**HOW TO COMPLETE THIS TASK**
According to the text on education reform, how many students does the charter sector now serve?

==== EXTRACT

Fifteen years ago, if you somehow had gotten rid of the Gates Foundation, the Walton Family Foundation, and Teach For America, you may have squashed much of education reform in its tracks. Education reform was fragile.
I don’t think this remains the case.
Education reform is much less fragile than it used to be. Now, more than ever, it can take hits, learn from mistakes, contain defeats, and accelerate innovations.
Why?
Education Reform has Gotten More Local
The rise of local harbor master organizations, coupled with the related increased sophistication of local philanthropic efforts, coupled with the development of local charter school organizations – has led to the decentralization of education reform.
There is no central brain dictating reform strategies; no central mouth leading a national reform cry; no central body delivering reform across the country.
In addition, numerous organizations, such as 50 Can (with their fellowship model), Achievement First (with their charter school accelerator), Teach For America (with their current decentralization efforts), and KIPP (with their fellowship program) – are all advancing the effort to localize reform.
This is not to say large, national organizations cannot add value; rather, it’s only to say that the increasing scope of locally driven efforts makes the movement less fragile as a whole.
Education Reform has Gained More Constituents
Modern education reform was born out of an alliance of policy elites, civil rights organizations, and business elites. This, in and of itself, is a formidable coalition – and it has carried the movement far.
But the rapid growth of the charter sector, which now serves 3 million students, is creating an even more important constituent group: parents.
Or to put it another way: there are now roughly as many students in charter schools as there are teachers in the NEA and AFT.
Given that (unfortunately), teachers unions have often opposed the expansion of charter schools, the increasing number of charter school parents could, eventually, lead to a real power shift.
Implications, Issues, Looking Forward
The power of schools boards and teacher unions has in large part been due to their diffuse nature.
Education reform is increasingly building up a robust set of local, decentralized institutions that should provide long-term staying power.

========
==== SUPPLIED INFORMATION

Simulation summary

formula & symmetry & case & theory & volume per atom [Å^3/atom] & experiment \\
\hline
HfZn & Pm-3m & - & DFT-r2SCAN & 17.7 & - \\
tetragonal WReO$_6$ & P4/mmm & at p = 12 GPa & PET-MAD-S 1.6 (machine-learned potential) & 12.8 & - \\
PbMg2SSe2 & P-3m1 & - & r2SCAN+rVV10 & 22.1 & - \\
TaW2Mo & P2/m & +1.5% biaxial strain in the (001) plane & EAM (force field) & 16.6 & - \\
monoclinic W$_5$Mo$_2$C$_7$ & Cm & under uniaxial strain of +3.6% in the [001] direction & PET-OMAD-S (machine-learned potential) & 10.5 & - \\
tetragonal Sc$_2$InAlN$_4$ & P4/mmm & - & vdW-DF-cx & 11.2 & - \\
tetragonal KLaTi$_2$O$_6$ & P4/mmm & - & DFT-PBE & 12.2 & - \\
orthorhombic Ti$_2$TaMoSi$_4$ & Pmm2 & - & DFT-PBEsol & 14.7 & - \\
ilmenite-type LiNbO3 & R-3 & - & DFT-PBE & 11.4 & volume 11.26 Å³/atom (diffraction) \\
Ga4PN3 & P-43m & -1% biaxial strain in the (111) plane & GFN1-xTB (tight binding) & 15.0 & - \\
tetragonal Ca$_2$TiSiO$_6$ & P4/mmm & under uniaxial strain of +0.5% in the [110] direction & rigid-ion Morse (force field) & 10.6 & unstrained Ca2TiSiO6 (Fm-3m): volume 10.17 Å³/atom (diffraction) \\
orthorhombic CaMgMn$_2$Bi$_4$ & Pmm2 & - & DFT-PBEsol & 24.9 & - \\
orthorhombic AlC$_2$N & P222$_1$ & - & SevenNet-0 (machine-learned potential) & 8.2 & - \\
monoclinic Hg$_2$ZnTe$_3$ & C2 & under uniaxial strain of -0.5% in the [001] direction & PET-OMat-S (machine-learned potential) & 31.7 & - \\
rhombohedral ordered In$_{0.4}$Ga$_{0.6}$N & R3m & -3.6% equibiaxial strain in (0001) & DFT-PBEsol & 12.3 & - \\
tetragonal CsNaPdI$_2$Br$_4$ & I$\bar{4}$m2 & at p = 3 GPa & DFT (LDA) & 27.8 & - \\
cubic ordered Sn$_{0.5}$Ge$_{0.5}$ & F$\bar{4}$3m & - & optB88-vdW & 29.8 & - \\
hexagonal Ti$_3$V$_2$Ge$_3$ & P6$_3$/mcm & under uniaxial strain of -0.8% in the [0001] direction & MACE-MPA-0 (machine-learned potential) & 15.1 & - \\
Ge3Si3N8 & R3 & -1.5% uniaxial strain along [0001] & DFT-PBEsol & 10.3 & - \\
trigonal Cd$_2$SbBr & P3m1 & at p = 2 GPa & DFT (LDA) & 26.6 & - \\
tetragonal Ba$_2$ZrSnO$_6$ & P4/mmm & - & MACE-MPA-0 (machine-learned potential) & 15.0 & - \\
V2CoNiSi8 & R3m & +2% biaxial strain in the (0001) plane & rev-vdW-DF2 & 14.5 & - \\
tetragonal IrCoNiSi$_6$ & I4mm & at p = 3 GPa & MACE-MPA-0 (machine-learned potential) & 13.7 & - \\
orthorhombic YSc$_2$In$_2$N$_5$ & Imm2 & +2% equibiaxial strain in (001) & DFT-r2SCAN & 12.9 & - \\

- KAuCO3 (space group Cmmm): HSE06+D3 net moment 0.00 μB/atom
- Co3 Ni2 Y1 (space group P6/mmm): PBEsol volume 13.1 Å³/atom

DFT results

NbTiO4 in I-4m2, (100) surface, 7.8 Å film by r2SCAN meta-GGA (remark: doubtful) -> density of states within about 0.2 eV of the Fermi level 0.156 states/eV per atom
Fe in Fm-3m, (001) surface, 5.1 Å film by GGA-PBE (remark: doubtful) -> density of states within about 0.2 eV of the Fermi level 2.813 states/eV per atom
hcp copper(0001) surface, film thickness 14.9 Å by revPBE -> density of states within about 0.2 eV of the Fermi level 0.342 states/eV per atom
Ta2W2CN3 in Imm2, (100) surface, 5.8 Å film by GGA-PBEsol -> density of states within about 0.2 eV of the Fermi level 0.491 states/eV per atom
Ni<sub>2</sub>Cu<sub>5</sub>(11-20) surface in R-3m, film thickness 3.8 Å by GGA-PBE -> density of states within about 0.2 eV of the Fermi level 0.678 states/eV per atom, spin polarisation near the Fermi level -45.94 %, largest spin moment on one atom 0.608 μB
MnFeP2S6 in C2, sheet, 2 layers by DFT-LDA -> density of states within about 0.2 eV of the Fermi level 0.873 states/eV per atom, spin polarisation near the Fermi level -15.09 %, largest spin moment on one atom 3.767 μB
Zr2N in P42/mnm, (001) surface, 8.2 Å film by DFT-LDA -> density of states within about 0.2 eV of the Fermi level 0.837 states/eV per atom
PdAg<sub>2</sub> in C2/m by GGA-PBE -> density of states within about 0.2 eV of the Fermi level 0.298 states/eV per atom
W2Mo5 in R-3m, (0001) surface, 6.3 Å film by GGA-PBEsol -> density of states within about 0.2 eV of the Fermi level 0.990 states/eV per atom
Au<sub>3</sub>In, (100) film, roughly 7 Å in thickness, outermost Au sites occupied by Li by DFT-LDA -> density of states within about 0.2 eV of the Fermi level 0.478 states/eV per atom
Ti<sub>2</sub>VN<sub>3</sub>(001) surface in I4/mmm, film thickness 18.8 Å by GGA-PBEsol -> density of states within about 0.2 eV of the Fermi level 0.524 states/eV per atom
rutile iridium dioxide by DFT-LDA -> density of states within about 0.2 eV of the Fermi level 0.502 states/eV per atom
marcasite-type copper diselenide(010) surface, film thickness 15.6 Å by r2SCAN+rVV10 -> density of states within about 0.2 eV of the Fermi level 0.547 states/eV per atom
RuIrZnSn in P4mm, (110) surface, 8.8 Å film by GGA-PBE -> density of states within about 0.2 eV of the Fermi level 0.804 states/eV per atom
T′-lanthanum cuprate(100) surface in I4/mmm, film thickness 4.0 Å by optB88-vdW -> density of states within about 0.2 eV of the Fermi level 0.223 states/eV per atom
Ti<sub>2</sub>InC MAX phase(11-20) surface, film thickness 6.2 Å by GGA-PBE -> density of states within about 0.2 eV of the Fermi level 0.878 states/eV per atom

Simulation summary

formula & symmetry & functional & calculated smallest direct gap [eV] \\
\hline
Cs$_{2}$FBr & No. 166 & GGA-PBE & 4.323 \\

========
==== SUPPLIED INFORMATION

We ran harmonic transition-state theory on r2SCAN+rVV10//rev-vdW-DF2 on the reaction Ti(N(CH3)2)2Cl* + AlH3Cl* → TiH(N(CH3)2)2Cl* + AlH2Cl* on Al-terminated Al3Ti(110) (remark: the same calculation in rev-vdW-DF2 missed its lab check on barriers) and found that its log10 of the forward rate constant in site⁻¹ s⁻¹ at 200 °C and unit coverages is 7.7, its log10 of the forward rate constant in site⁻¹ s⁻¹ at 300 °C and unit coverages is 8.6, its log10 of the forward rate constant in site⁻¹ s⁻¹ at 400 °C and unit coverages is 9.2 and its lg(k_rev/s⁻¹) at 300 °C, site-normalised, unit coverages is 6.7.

========
==== SUPPLIED INFORMATION

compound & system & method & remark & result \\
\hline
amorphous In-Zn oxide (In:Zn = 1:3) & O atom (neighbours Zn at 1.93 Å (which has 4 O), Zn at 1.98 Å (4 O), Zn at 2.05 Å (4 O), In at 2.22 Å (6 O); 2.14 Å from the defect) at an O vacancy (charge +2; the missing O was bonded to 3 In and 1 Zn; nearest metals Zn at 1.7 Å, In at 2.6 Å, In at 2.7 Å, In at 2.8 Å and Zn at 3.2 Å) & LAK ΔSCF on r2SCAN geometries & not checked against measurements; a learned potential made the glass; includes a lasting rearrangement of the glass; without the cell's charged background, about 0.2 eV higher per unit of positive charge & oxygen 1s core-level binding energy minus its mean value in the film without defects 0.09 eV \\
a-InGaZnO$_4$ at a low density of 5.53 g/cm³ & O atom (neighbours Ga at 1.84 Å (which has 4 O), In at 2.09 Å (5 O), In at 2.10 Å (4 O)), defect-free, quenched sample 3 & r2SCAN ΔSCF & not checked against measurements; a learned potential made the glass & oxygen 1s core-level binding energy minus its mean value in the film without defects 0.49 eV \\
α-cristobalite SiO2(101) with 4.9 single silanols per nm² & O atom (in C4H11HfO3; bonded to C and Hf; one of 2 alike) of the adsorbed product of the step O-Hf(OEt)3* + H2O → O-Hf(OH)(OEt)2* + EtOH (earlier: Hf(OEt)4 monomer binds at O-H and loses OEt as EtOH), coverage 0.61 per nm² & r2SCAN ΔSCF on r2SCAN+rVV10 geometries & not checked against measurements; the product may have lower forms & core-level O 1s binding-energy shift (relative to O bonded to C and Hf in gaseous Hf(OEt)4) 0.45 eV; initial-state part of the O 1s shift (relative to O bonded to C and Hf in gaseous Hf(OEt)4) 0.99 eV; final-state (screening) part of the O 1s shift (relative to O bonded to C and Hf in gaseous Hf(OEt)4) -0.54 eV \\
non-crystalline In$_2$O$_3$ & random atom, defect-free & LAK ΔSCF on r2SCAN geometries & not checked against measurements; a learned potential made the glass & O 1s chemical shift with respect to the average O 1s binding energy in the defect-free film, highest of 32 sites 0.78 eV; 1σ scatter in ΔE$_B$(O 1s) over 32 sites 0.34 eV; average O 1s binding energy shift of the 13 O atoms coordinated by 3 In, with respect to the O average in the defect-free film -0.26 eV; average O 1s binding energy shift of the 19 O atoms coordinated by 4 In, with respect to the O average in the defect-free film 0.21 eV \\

========

**RESULT**
3 million students.